In May 2013 shareholders voted to break up the Timken Company—a $5 billion Ohio manufacturer of tapered bearings, power transmissions, gears, and specialty steel—into two separate businesses. Their goal was to raise stock prices. The company, which makes complex and difficult products that cannot be easily outsourced, employs 20,000 people in the United States, China, and Romania. Ward “Tim” Timken, Jr., the Timken chairman whose family founded the business more than a hundred years ago, and James Griffith, Timken’s CEO, opposed the move.

The shareholders who supported the breakup hardly looked like the “barbarians at the gate” who forced the 1988 leveraged buyout of RJR Nabisco. This time the attack came from the California State Teachers Retirement System pension fund, the second-largest public pension fund in the United States, together with Relational Investors LLC, an asset management firm. And Tim Timken was not, like the RJR Nabisco CEO, eagerly pursuing the breakup to raise his own take. But beneath these differences are the same financial pressures that have shaped corporate structure for thirty years.  (...)

In the radical downsizing of American manufacturing, changes in corporate structures since the 1980s have been a powerful driver, though not one that is generally recognized. Over the first decade of the twenty-first century, about 5.8 million U.S. manufacturing jobs disappeared. The most frequent explanations for this decline are productivity gains and increased trade with low-wage economies. Both of these factors have been important, but they explain far less of the picture than is usually claimed.  (...)

To better understand the decline of American manufacturing, we need to go back well before the last decade to see how changes in corporate structures made it more difficult to scale up innovation through production to market.

In the 1980s about two-dozen large, vertically integrated companies such as Motorola, DuPont, and IBM dominated the American scene. With some notable exceptions (for example, GE), large vertically integrated companies today have pared off activities and become not only smaller but also more narrowly focused on core competencies. Under pressure from financial markets, they have shed activities that investors deemed peripheral—such as Timken’s steel.

This process has been fostered by great technological advances in digitization, which have allowed companies to outsource and offshore many of the functions they previously had to carry out themselves. In the 1970s a Hewlett-Packard engineer who designed circuits for a new semiconductor chip had to work together with a technician with a razor blade to cut a mask to place on silicon. Now the engineer can send a complete file of digital instructions over the Internet to a cutting machine. The mask and the chip fabrication can take place in different companies, anywhere in the world. A senior executive of Cisco told MIT researchers:
The separation of R&D and manufacturing has today become possible at a level not even conceivable five years ago. Progress in technology allows us to have people working anywhere collaborating. We no longer need to have them located in clusters or centers of excellence. We now have the ability to sense and monitor what’s going on in our suppliers at any place and any time. Most of this is based on sensors deployed locally, distributed control systems, and new middleware and encryption schemes that allow this to be done securely over the open Internet. . . . In other words, not only do we monitor and control what’s happening inside a factory, but we’re also deeply into the supply chain feeding in and feeding out of the factory.
Digitization and the Internet continue in multiple ways to enable the fragmentation of corporate structures that financial markets demand.

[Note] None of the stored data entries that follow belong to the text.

Computed values

DFT-HSE06 predicts that Zr₂Si₂TeSe in #99 (-1% biaxial strain parallel to (110)) has a computed bandgap of 0.0 eV.

B3PW91 gives Mg₃Cd₂HgS₆ in #156 a cell volume per atom of 24 Å^3/atom.

DFT-r2SCAN gives PtSiS in Pca21 a theoretical density of 8.645 g/cc, an average nearest-neighbour interatomic distance of 2.268 Å, a lattice parameter a of 5.799 Å, a b of 5.886 Å, a c-axis lattice parameter of 5.745 Å and a mean distance d_avg of the 4 nearest atoms from the Si site of 2.339 Å.

DFT-r2SCAN gives Cu₃Sn₄ in #12 (applied [100]–[010] shear of +2.25%) a wavenumber of the lowest-lying optical phonon at the Brillouin zone centre (negative if imaginary) of 67.07 cm⁻¹.

r2SCAN+D3(BJ)-ATM+SOC gives InGa₂Al₂P₅ in #119 a formation energy per atom of -0.6 eV per atom.

DFT-r2SCAN predicts that ordered W₀.₅Mo₀.₅Pt in #123 has a cell volume per atom of 15 Å^3/atom.

PET-OMAD-S (machine-learned potential) predicts that Ba2AuSi in R3m has a wavenumber of the lowest-lying optical phonon at the Brillouin zone centre (negative if imaginary) of 57.70 cm⁻¹.

DFT-PBEsol gives Cd₂YBiO₆ in #146 (remark: doubtful) an ε(0) of 17.

When Mg2SiO4 (forsterite, Pnma) is measured, the band gap is 7.8 eV. PBEsol+D3(BJ) predicts that ringwoodite (Mg₂SiO₄) has a computed direct gap Eg,dir of 4.916 eV.

DFT-PBEsol predicts that RuFeO₃ in #38 (remark: not the ground state) has a theoretical density of 5.932 g/cc, an average nearest-neighbour interatomic distance of 1.911 Å, a lattice parameter a of 3.151 Å, a b of 3.925 Å, a c-axis lattice parameter of 9.277 Å and a mean distance d_avg of the 6 nearest atoms from the Ru site of 2.014 Å.

In experiments on MgZn2O3 (alloy, P63mc), the band gap is 3.99 eV (film, optical transmission). mBJ predicts that MgZn₂O₃ in #139 (at p = 6 GPa) has a computed bandgap of 3.6 eV.

DFT-r2SCAN gives CuAg in #141 a formation energy per atom of 0.1 eV per atom.

SevenNet-l3i5 (machine-learned potential) predicts that TiZnGe in #187 has a bulk elastic modulus of 116 GPa.

As measured, unstrained NiGe (Pnma) has a volume of 13.40 Å³/atom (diffraction). DFT-PBEsol predicts that orthorhombic NiGe (uniaxial strain ε = +1.5% along [010]) has a cell volume per atom of 13 Å^3/atom.

MACE-MPA-0 (machine-learned potential) predicts that ordered InP₀.₄As₀.₆ in #119 has a formation energy per atom of -0.2 eV per atom.

DFT-r2SCAN gives ordered Mg₀.₂₅Cd₀.₇₅Te in #215 a cell volume per atom of 35 Å^3/atom.

vdW-DF2 gives BaAgGa₃ in #119 a near-Fermi-level density of states (DOS, window half-width ≈ 0.2 eV) of 0.548 states/eV per atom.

rVV10 gives HfSnSe₄ in #8 a cell volume per atom of 27 Å^3/atom.

As measured, MgSiO3 (enstatite, Pbca) has a Debye temperature of 731 K (298 K, from elastic constants, from room-temperature elastic moduli). DFT-r2SCAN predicts that LiNbO3-type MgSiO₃ has a Debye temperature ΘD from the average sound velocity of 1023 K.

DFT-HSE06 gives Ge5Si3 in Cm (-1% biaxial strain in the (010) plane) a wavenumber of the lowest-lying optical phonon at the Brillouin zone centre (negative if imaginary) of 75.11 cm⁻¹.

DFT-r2SCAN gives CuAgGeSeTe₂ in #4 a cell volume per atom of 27 Å^3/atom.

DFT-HSE06 predicts that CdTiBr₆ in #148 has a wavenumber of the lowest-lying optical phonon at the Brillouin zone centre (negative if imaginary) of 24.90 cm⁻¹.

PET-OMAD-S (machine-learned potential) gives CsCl-type RuSi in Pm-3m a cell volume per atom of 12 Å^3/atom.

DD-r2SCANH predicts that Rb6Au2IBr3 in C2 has a computed bandgap of 5.2 eV.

1. ErNiB4 (space group I4/mmm, no. 139): DFT-r2SCAN electrons per atom (filled shells, Er 5d) 1.9, band centre from the Fermi level (filled shells, Er 5d) -4.20 eV, electrons per atom (filled shells, Ni 3d) 8.7, band centre from the Fermi level (filled shells, Ni 3d) -2.83 eV, electrons per atom (filled shells, B 2p) 2.6, band centre from the Fermi level (filled shells, B 2p) -5.05 eV
2. high-temperature Ba3Y(BO3)3: DFT-r2SCAN electrons per atom (filled shells, O 2p) 5.1, band centre from the valence band top (filled shells, O 2p) -2.32 eV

| formula | symmetry | system | method | remark | result |
|---|---|---|---|---|---|
| wurtzite ZnO | P63mc | S atom occupying an O lattice site (SO) | r2SCAN | this charge state isn't settled | distance from the S atom to its nearest neighbour, O (charge +2) 1.75 Å; displacement of the S atom from the lattice site (charge +2) 0.49 Å |
| hydroxylated anatase TiO2 (001) facet with 4.7 singly coordinated OH groups per nm² | - | C atom (in C2H5S; bonded to 3 H and C) of the adsorbed product of the step OH* + EtSH → SEt* + H2O, at a coverage of 0.78/nm² | r2SCAN on r2SCAN+rVV10 geometries | the real surface's full reconstruction is left out; the product may have lower forms | Bader charge of C (ground state) 0.04 e; Bader charge of C (with the core hole, counting its charge) -1.08 e; adsorbate's gain of Bader electrons with the core hole (which overstates the charge transfer) 0.19 |
| α-quartz SiO2 | P3221 | F–As complex (F_i–As_Si), charge +1, spin 1/2, about C1 symmetry, nucleus: Si with 4 O at 1.60 to 1.65 Å, 2.57 Å from the atom with the most spin | r2SCAN on HSE06 geometries | the isotropic part lacks core polarization | isotropic ²⁹Si hyperfine coupling a 15.3 MHz; axial ²⁹Si hyperfine coupling b (A∥ = a + 2b) -0.74 MHz |
| AlN(0001), with NH2 on three in four of the top Al atoms and NH3 on the rest, carrying the product of N-H* + Mo(NtBu)2(NMe2)2 → N-Mo(NtBu)2(NMe2)* + HNMe2 | - | reaction Mo(NtBu)2(NMe2)* + H2 → MoH(NtBu)2* + HNMe2, 1.00 nm² cell, gas at 10 Pa | transition-state theory on rev-vdW-DF2//r2SCAN+rVV10 | not checked against measurements; the adsorbed and transition states count from slightly different forms of the surface; the polar slab has an unscreened field; the precursor's own reaction is doubtful; the reference surface relaxed to a lower form | Arrhenius activation energy of the reaction from the adsorbed state (250 °C) 1.70 eV; log10 of the rate constant of the reaction from the adsorbed state in s⁻¹ (250 °C) -7.0 |
| low-density non-crystalline InGaZnO4 (mass density 4.75 g/cm³) | - | O atom (bonded to 1 In and 2 Ga; 3.48 Å from the defect) at interstitial H (charge -1; as a hydroxyl; nearest metals Ga at 2.4 Å, In at 2.5 Å, In at 2.6 Å, In at 2.8 Å and Ga at 3.0 Å) | r2SCAN | not checked against measurements; a learned potential made the glass; it may ionize in a larger cell; metals trap two of the electrons, and in HSE06 such forms are almost never as stable as charge +1; without the cell's charged background, about 0.2 eV higher per unit of positive charge; with the core hole its sign may differ | initial-state O 1s binding-energy shift (relative to its element's mean in the defect-free film) -0.06 eV; initial-state O 1s binding-energy shift (relative to the same atom without the defect) -0.17 eV |
| gaseous SnH2(OMe2) | - | name: (dimethyl ether)dihydridotin | PBE0-D3(BJ)//ωB97X-D3(BJ) | not checked against measurements | vertical ionization energy 7.79 eV; adiabatic ionization energy 7.25 eV; adiabatic electron affinity (the anion is in loosely held pieces) 0.83 eV; anion vertical detachment energy (the anion is in loosely held pieces) 1.42 eV |
| wurtzite-structure GaN with 41.7% of its cation sites occupied by Sc | - | (0001) film, +3% biaxial strain, one Ga28Sc20N48 SQS, single-domain | LDA | not checked against measurements | elastic constant C11 261 GPa; elastic constant C12 139 GPa; elastic constant C13 125 GPa; elastic constant C33 134 GPa; elastic constant C44 93 GPa |
| OH- and H-passivated Si(100)-2×1 (one of each per dimer, OH lining one side of the row and H the other) | - | C atom (bonded to 3 H and Al; one of 2 alike) of intact adsorbed AlHMe2, at a coverage of 0.85/nm² | HSE06 ΔSCF on r2SCAN+rVV10 geometries | not checked against measurements | core-level C 1s binding-energy shift (relative to C bonded to 3 H and Al in gaseous AlHMe2) -2.33 eV |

The breakup of vertically integrated corporations and their recomposition into globally linked value chains of designers, researchers, manufacturers, and distributors has had some enormous benefits both for the United States and for developing economies. It has meant lower costs for consumers, new pathways for building businesses, and a chance for poor countries to create new industries and raise incomes.

But the changes in corporate structures that brought about these new opportunities also left big holes in the American industrial ecosystem. These holes are market failures. Functions once performed by big companies are now carried out by no one.